Here is an example for a space configuration that performs only initial load from the database without writing back any changes into the database (replication to the Mirror service is not enabled with this example):

<os-core:space id="space" url="/./space" schema="persistent" space-data-source="hibernateSpaceDataSource">
    <os-core:properties>
        <props>
            <!-- Use ALL IN CACHE -->
            <prop key="space-config.engine.cache_policy">1</prop>
            <prop key="cluster-config.cache-loader.external-data-source">true</prop>
            <prop key="cluster-config.cache-loader.central-data-source">true</prop>
        </props>
    </os-core:properties>
</os-core:space>

<bean id="hibernateSpaceDataSource" class="org.openspaces.persistency.hibernate.DefaultHibernateSpaceDataSourceFactoryBean">
    <property name="sessionFactory" ref="sessionFactory"/>
</bean>

Speeding-up Initial-Load

You can load 1TB data into a Data-Grid in less than 30 min by having each partition primary instance query a table column mapped to an object field storing the partition ID. This column should be added to every table. A typical setup to load 1TB in less than 30 min would be a database running on a multi-core machine with 1GB network and few partitions running on multiple multi-core machines. Without such initial-load optimization the more partitions the Data-Grid will have the initial-load time will be increased. Mapping the database files to SSD and using distributed database architecture (Nosql DB) would improve the initial-load time even further.

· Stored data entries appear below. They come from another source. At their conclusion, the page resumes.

Hg4Mg3S5Se2 [R3m]
functional: MACE-MPA-0 (machine-learned potential)
elastic modulus C44: 14.13 GPa
Poisson's ratio (Voigt–Reuss–Hill average): 0.347
longitudinal sound velocity vl (polycrystalline): 3.621 km/s
aggregate shear-wave velocity VS: 1.754 km/s
Debye temperature (elastic): 196.5 K

Pb3Si5 [I-42m]
functional: HSE06
elastic modulus C44: 50.67 GPa
Poisson's ratio (Voigt–Reuss–Hill average): 0.223
longitudinal sound velocity vl (polycrystalline): 4.376 km/s
aggregate shear-wave velocity VS: 2.614 km/s
Debye temperature (elastic): 288.2 K

CdO2Sr [R-3m]
functional: PET-OMAD-S (machine-learned potential)
elastic modulus C44: 44.79 GPa
Poisson's ratio (Voigt–Reuss–Hill average): 0.325
longitudinal sound velocity vl (polycrystalline): 5.013 km/s
aggregate shear-wave velocity VS: 2.554 km/s
Debye temperature (elastic): 348.6 K

Cu2Ga2Y [I4/mmm]
functional: MACE-MPA-0 (machine-learned potential)
elastic modulus C44: 53.01 GPa
Poisson's ratio (Voigt–Reuss–Hill average): 0.321
longitudinal sound velocity vl (polycrystalline): 4.503 km/s
aggregate shear-wave velocity VS: 2.314 km/s
Debye temperature (elastic): 298.0 K

As6In7Sb [R3m]
functional: PET-OMAD-S+D3(BJ) (machine-learned potential)
elastic modulus C44: 20.81 GPa
Poisson's ratio (Voigt–Reuss–Hill average): 0.317
Vickers hardness predicted by an empirical model: 3.581 GPa
longitudinal sound velocity vl (polycrystalline): 3.907 km/s
aggregate shear-wave velocity VS: 2.025 km/s
Debye temperature (elastic): 221.7 K

C2Mo3N2Ti [P-3m1]
functional: MACE-MPA-0 (machine-learned potential)
elastic modulus C44: 76.59 GPa
Poisson's ratio (Voigt–Reuss–Hill average): 0.349
longitudinal sound velocity vl (polycrystalline): 7.914 km/s
aggregate shear-wave velocity VS: 3.808 km/s
Debye temperature (elastic): 584.8 K

LaPd2Ga [P63/mmc]
functional: MACE-MPA-0 (machine-learned potential)
elastic modulus C44: 28.64 GPa
Poisson's ratio (Voigt–Reuss–Hill average): 0.316
longitudinal sound velocity vl (polycrystalline): 3.694 km/s
aggregate shear-wave velocity VS: 1.915 km/s
Debye temperature (elastic): 231.0 K

C6Hf3NbTa2 [P-3m1]
functional: PET-OMAD-S (machine-learned potential)
elastic modulus C44: 204.8 GPa
Poisson's ratio (Voigt–Reuss–Hill average): 0.238
longitudinal sound velocity vl (polycrystalline): 6.168 km/s
aggregate shear-wave velocity VS: 3.615 km/s
Debye temperature (elastic): 528.3 K

LiPdSnY [F-43m]
functional: PBEsol
elastic modulus C44: 69.30 GPa
Poisson's ratio (Voigt–Reuss–Hill average): 0.262
longitudinal sound velocity vl (polycrystalline): 4.733 km/s
aggregate shear-wave velocity VS: 2.689 km/s
Debye temperature (elastic): 337.3 K

NiPd3Ru4Si4 [I-42m]
functional: PET-OMat-S (machine-learned potential)
remark: doubtful: the cell is unstable against strain in DFT
elastic modulus C44: 38.67 GPa
Poisson's ratio (Voigt–Reuss–Hill average): 0.406
longitudinal sound velocity vl (polycrystalline): 5.127 km/s
aggregate shear-wave velocity VS: 2.035 km/s
Debye temperature (elastic): 285.3 K

As10Cu4Sn [R3m]
functional: PBEsol
elastic modulus C44: 27.28 GPa
Poisson's ratio (Voigt–Reuss–Hill average): 0.141
longitudinal sound velocity vl (polycrystalline): 3.475 km/s
aggregate shear-wave velocity VS: 2.246 km/s
Debye temperature (elastic): 265.3 K

AuO2Y2 [I4/mmm]
functional: MACE-MPA-0 (machine-learned potential)
elastic modulus C44: 3.52 GPa
Poisson's ratio (Voigt–Reuss–Hill average): 0.381
longitudinal sound velocity vl (polycrystalline): 3.757 km/s
aggregate shear-wave velocity VS: 1.646 km/s
Debye temperature (elastic): 209.0 K

AsBeNa [P-6m2]
functional: PET-MAD-S 1.6 (machine-learned potential)
elastic modulus C44: 13.90 GPa
Poisson's ratio (Voigt–Reuss–Hill average): 0.203

AsIrLaO [P4/nmm]
functional: MACE-MPA-0 (machine-learned potential)
elastic modulus C44: 45.09 GPa
Poisson's ratio (Voigt–Reuss–Hill average): 0.301
longitudinal sound velocity vl (polycrystalline): 4.401 km/s
aggregate shear-wave velocity VS: 2.349 km/s
Debye temperature (elastic): 298.1 K

ordered CdS0.8Te0.2 [R3m]
functional: MACE-MPA-0 (machine-learned potential)
elastic modulus C44: 12.10 GPa
Poisson's ratio (Voigt–Reuss–Hill average): 0.363
longitudinal sound velocity vl (polycrystalline): 3.624 km/s
aggregate shear-wave velocity VS: 1.682 km/s
Debye temperature (elastic): 185.2 K

Mo2Si3C5 [R3m]
functional: SevenNet-l3i5 (machine-learned potential)
elastic modulus C44: 42.02 GPa
Poisson's ratio (Voigt–Reuss–Hill average): 0.350
longitudinal sound velocity vl (polycrystalline): 8.135 km/s
aggregate shear-wave velocity VS: 3.906 km/s
Debye temperature (elastic): 580.8 K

By default each Data-Grid primary partition loading its relevant data from the database and from there replicated to the backup instances.

All irrelevant objects are filtered out during the data load process. You may optimize this activity by instructing each Data-Grid primary instance to a load-specific data set from the database via a custom query you may construct during the initial load phase.

Tip

The Initial Load is supported with the partitioned-sync2backup cluster schema. If you would like to pre-load a clustered space using the Initial-Load without running backups you can use the partitioned-sync2backup and have ZERO as the amount of backups.

Custom Initial Load

To implement your own Initial Load when using the Hibernate SpaceDataSource you should implement the initialDataLoad method to construct one or more DefaultScrollableDataIterator. See example below:

import org.openspaces.persistency.hibernate.DefaultHibernateSpaceDataSource;
import org.openspaces.persistency.hibernate.iterator.DefaultScrollableDataIterator;
import com.gigaspaces.datasource.DataIterator;

public class SpaceDataSourceInitialLoadExample extends DefaultHibernateSpaceDataSource {
    @Override
    public DataIterator<Object> initialDataLoad() {
        String hquery = "from Employee where age > 30";
        DataIterator[] iterators = new DataIterator[1];
        int iteratorCounter = 0;
        int fetchSize = 100;
        int from = -1;
        int size = -1;
        iterators[iteratorCounter++] = new DefaultScrollableDataIterator(hquery, getSessionFactory(), fetchSize, from, size);

        //..  you can have additional DefaultScrollableDataIterator created with multiple queries

        return createInitialLoadIterator(iterators);
    }
}

Controlling the Initial Load

Additional level of customization can be done by loading only the relevant data into each partition.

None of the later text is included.